__Selected passage__
-*-*-

There is a discrepancy in the square sizes used in process_proposal.go and extend_block.go. The latter looks incorrect because it always uses the square size upper bound rather than the max effective square size (i.e. the minimum of: gov max square size, upper bound versioned const).

https://github.com/celestiaorg/celestia-app/blob/f3fb834dd3e0b6e8c79eb077d2fbe97257eb8bcb/app/process_proposal.go#L122

https://github.com/celestiaorg/celestia-app/blob/f3fb834dd3e0b6e8c79eb077d2fbe97257eb8bcb/app/extend_block.go#L18

rootulp commented 4 months ago

At least locally, I was able to resolve flakiness via the diff in https://github.com/celestiaorg/celestia-app/pull/3150

rootulp commented 4 months ago

Fortunately it looks like celestia-node doesn't use the ExtendBlock function exported from celestia-app (see this search). But it does have it's own buggy implementation (see here) because I think that should be using the max effective square size.

-*-*-

__Problem__
According to the passage about mismatched square sizes, which square size does extend_block.go always use?

__Dataset content__
-*-*-

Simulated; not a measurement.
{"property": "segregation of a dopant, solute or vacancy to a planar fault", "host": "RuAl", "host_structure": "B2", "fault": "antiphase boundary on (1 1 0), with a shift of 1/2[1 -1 1]", "guest": "Mn on a site of Al", "series": ["Guests on sites of Al at the antiphase boundary on (1 1 0), with a shift of 1/2[1 -1 1] in B2 RuAl"], "definition": "A segregation energy is that of the cell with the guest at a site, less that with it at the reference, 11.6 Å from the fault's middle. A negative one means that the fault binds the guest. As the clean fault relaxed, its two sides moved 0.6 Å sideways from the ideal structure's.", "method": "r²SCAN, with plane waves and PAW, in a fixed periodic cell of 132 sites, in which the faults lie 23 Å apart and the guest 8.4 Å from its images. The learned potential PET-MAD, which knows no charge, relaxed 15 starts, with the guest or its neighbours pushed off each site. r²SCAN relaxed every atom, from each ideal site, keeping each start's symmetry. The plane waves faded out smoothly about a cutoff of 480 eV, with Gaussian smearing of 0.2 eV, and energies are taken to zero width. It was relaxed on 3×3×1 k-points, and its energy is on 9×8×2. The DFT code's search for lower electronic states ran on each final structure, on the coarser mesh, and included magnetic ones. PBEsol and RPBE repeated the main sites as single points on r²SCAN's structures, at 360 and 360 eV. The structures were scaled by 0.998 for PBEsol and 1.013 for RPBE, which brings the pure host to that functional's own volume. There is no spin–orbit coupling, and no vibration or temperature. Neighbours are listed out to 3.15 Å, or to 1.22 times the nearest one's distance if that is more.", "known_errors": "These segregation energies haven't been checked against measurements. Wider or longer cells, or denser k-meshes, moved the energies of ten substitutional solutes in nonmagnetic elemental metals by 0.005 eV (5%) on average, and at most by 0.02. Larger cells weren't tried in compounds. A search with three times the starts and no symmetry changed one of 13 cases drawn at random, none of them an interstitial, by over 0.01 eV. That was Ni in TiN, by 0.06, which can leave its site in several directions. A metal's expansion is an estimate, corrected by the finer mesh's stress and a guessed stiffness, and can differ by 0.05 Å from its relaxed structure's.", "segregation_energy_on_the_site_nearest_the_fault's_middle_eV": {"r2SCAN": 0.001, "PBEsol": 0.017, "RPBE": 0.025}, "agreement": "A method is within 0.01 of zero, so the sign is unsure. They span 0.024, or 167% of their mean size.", "sites": [{"height_ang": -1.13, "segregation_energy_eV": {"r2SCAN": 0.001, "PBEsol": 0.017, "RPBE": 0.025}, "r2SCAN": {"without_the_guest": {"neighbours_ang": "2 Ru at 2.525, 2 Ru at 2.578, 2 Ru at 2.598, 1 Ru at 2.761, 2 Al at 2.876, 1 Al at 2.922, 1 Al at 2.974, 2 Al at 2.983"}, "neighbours_ang": "2 Ru at 2.547, 2 Ru at 2.575, 2 Ru at 2.584, 1 Ru at 2.734, 1 Al at 2.788, 1 Al at 2.795, 3 Al at 2.982, 1 Al at 3.038", "move_off_the_site_ang": 0.08, "moment_muB": 3.2, "segregation_on_the_coarser_mesh_eV": 0.029}}, {"height_ang": -3.19, "segregation_energy_eV": {"r2SCAN": 0.099, "PBEsol": 0.106, "RPBE": 0.089}, "r2SCAN": {"without_the_guest": {"neighbours_ang": "2 Ru at 2.574, 4 Ru at 2.583, 2 Ru at 2.670, 1 Al at 2.922, 1 Al at 2.965, 2 Al at 2.976, 2 Al at 2.983"}, "neighbours_ang": "2 Ru at 2.546, 4 Ru at 2.575, 1 Ru at 2.684, 1 Ru at 2.690, 1 Al at 2.936, 2 Al at 2.963, 2 Al at 2.977, 1 Al at 2.981", "move_off_the_site_ang": 0.02, "moment_muB": 3.05, "segregation_on_the_coarser_mesh_eV": 0.121}}, {"height_ang": -5.28, "segregation_energy_eV": {"r2SCAN": 0.024}, "r2SCAN": {"without_the_guest": {"neighbours_ang": "4 Ru at 2.583, 4 Ru at 2.588, 1 Al at 2.965, 2 Al at 2.979, 3 Al at 2.984"}, "neighbours_ang": "6 Ru at 2.569, 2 Ru at 2.591, 5 Al at 2.976, 1 Al at 2.982", "move_off_the_site_ang": 0.02, "moment_muB": 2.97, "segregation_on_the_coarser_mesh_eV": 0.016}}, {"height_ang": -9.5, "segregation_energy_eV": {"r2SCAN": -0.003}, "r2SCAN": {"without_the_guest": {"neighbours_ang": "8 Ru at 2.583, 4 Al at 2.983, 2 Al at 2.987"}, "neighbours_ang": "7 Ru at 2.571, 1 Ru at 2.574, 4 Al at 2.981, 2 Al at 2.984", "move_off_the_site_ang": 0.0, "moment_muB": 2.96, "segregation_on_the_coarser_mesh_eV": -0.008}}, {"height_ang": -11.61, "role": "the reference", "stands_at_eV": 0.0, "r2SCAN": {"without_the_guest": {"neighbours_ang": "8 Ru at 2.584, 6 Al at 2.982"}, "neighbours_ang": "8 Ru at 2.571, 6 Al at 2.980", "move_off_the_site_ang": 0.0, "moment_muB": 2.96}}], "relaxation_volume_at_the_reference_from_the_cell's_pressure_r2SCAN_ang3": -0.2, "clean_fault_r2SCAN": {"energy_mJ_per_m2": 610, "expansion_along_the_normal_ang": 0.17, "volume_for_each_site_ang3": 13.37}, "perfect_crystal_r2SCAN": {"space_group": "Pm-3m (221)", "unstrained_cell_to_which_the_indices_refer": {"a_ang": 2.983, "b_ang": 2.983, "c_ang": 2.983, "alpha": 90.0, "beta": 90.0, "gamma": 90.0}, "bulk_modulus_at_fixed_shape_and_sites_GPa": 220}, "structures_r2SCAN": {"about": "The atoms are those nearest the guest, in Å from it, with z along the fault's normal.", "cell_ang": [[0.0, 8.438, 0.0], [-8.95, 0.0, 0.0], [-1.492, 0.559, 23.374]], "at_a_height_of_-1.13_ang": ["Mn 0.000 0.000 0.000", "Ru 1.465 -0.036 -2.082", "Ru -1.470 -0.036 -2.082", "Ru 1.497 2.093 0.054", "Ru -1.497 2.094 0.054", "Ru 1.479 -2.115 0.078", "Ru -1.484 -2.117 0.077", "Ru -0.007 -1.629 2.196", "Al 1.476 0.466 2.319", "Al -1.490 0.466 2.318", "Al 2.981 -0.006 -0.068", "Al -2.981 -0.004 -0.068", "Al -0.003 2.076 -2.144", "Al -0.002 -2.161 -2.135", "Ru -0.007 2.588 2.156", "Ru 2.976 -1.626 2.175", "Ru -2.990 -1.626 2.175", "Al -0.001 -4.220 -0.071", "Al 2.989 2.066 -2.151", "Al -2.992 2.065 -2.150", "Al -0.002 -0.036 -4.232", "Al 2.981 -2.147 -2.144", "Al -2.985 -2.147 -2.144", "Ru -0.006 0.502 4.367", "Ru 2.966 2.596 2.159", "Ru -2.982 2.595 2.160", "Al 1.476 -3.744 2.328", "Al -1.492 -3.744 2.329"], "at_the_reference": ["Mn 0.000 0.000 0.000", "Ru -1.484 -0.002 2.099", "Ru 1.484 0.002 -2.099", "Ru 1.486 -2.098 -0.001", "Ru 1.486 2.098 0.001", "Ru -1.486 -2.098 -0.001", "Ru -1.486 2.098 0.001", "Ru 1.489 -0.002 2.099", "Ru -1.489 0.002 -2.099", "Al 2.978 0.000 0.001", "Al -2.978 0.000 -0.001", "Al -0.002 -2.110 -2.105", "Al 0.002 2.110 2.105", "Al 0.001 -2.113 2.104", "Al -0.001 2.113 -2.104", "Al 2.984 -2.108 -2.106", "Al 2.982 2.111 -2.106", "Al -2.982 -2.111 2.106", "Al -2.984 2.108 2.106", "Al 0.000 4.219 0.000", "Al 2.987 2.108 2.107", "Al -2.987 -2.108 -2.107", "Al 0.002 0.000 4.220", "Al -0.002 0.000 -4.220", "Al 2.986 -2.111 2.106", "Al -2.986 2.111 -2.106"]}, "run_times": ["r²SCAN relaxation of the perfect crystal, in the DFT code (2 atoms): 15 s on 8 vCPUs (AMD EPYC).", "a search of a boundary's structures on the learned potential PET-MAD (22 atoms): 35 s on 16 vCPUs (Intel Xeon).", "r²SCAN relaxation of a fault, with single points of it and of the perfect crystal, in the DFT code (22 atoms): 581 s on 16 vCPUs (AMD EPYC).", "a search of a guest's sites and forms on the learned potential PET-MAD (132 atoms): 48 s on 16 vCPUs (AMD EPYC).", "r²SCAN runs of the wide cell without a guest, in the DFT code, 2 runs (132 atoms): 320 to 456 s each on 16 vCPUs (AMD EPYC).", "a step, with no result as it ran out of memory, 9 runs: 224 to 912 s each on 16 vCPUs (AMD EPYC, Intel Xeon).", "r²SCAN relaxation and single point of a guest at one site, in the DFT code, 5 runs (132 atoms): 1,059 to 1,242 s each on 32 vCPUs (AMD EPYC, Intel Xeon).", "PBEsol search for the perfect crystal's volume, in the DFT code (2 atoms): 6 s on 8 vCPUs (AMD EPYC).", "PBEsol single points on r²SCAN's structures, in the DFT code (132 atoms): 579 s on 16 vCPUs (AMD EPYC).", "PBEsol single points on r²SCAN's structures, in the DFT code, 2 runs (132 atoms): 475 to 577 s each on 32 vCPUs (AMD EPYC).", "RPBE search for the perfect crystal's volume, in the DFT code (2 atoms): 9 s on 8 vCPUs (AMD EPYC).", "RPBE single points on r²SCAN's structures, in the DFT code (132 atoms): 680 s on 16 vCPUs (AMD EPYC).", "RPBE single points on r²SCAN's structures, in the DFT code, 2 runs (132 atoms): 527 to 774 s each on 32 vCPUs (AMD EPYC)."]}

-*-*-

__Problem solution__
The square size upper bound.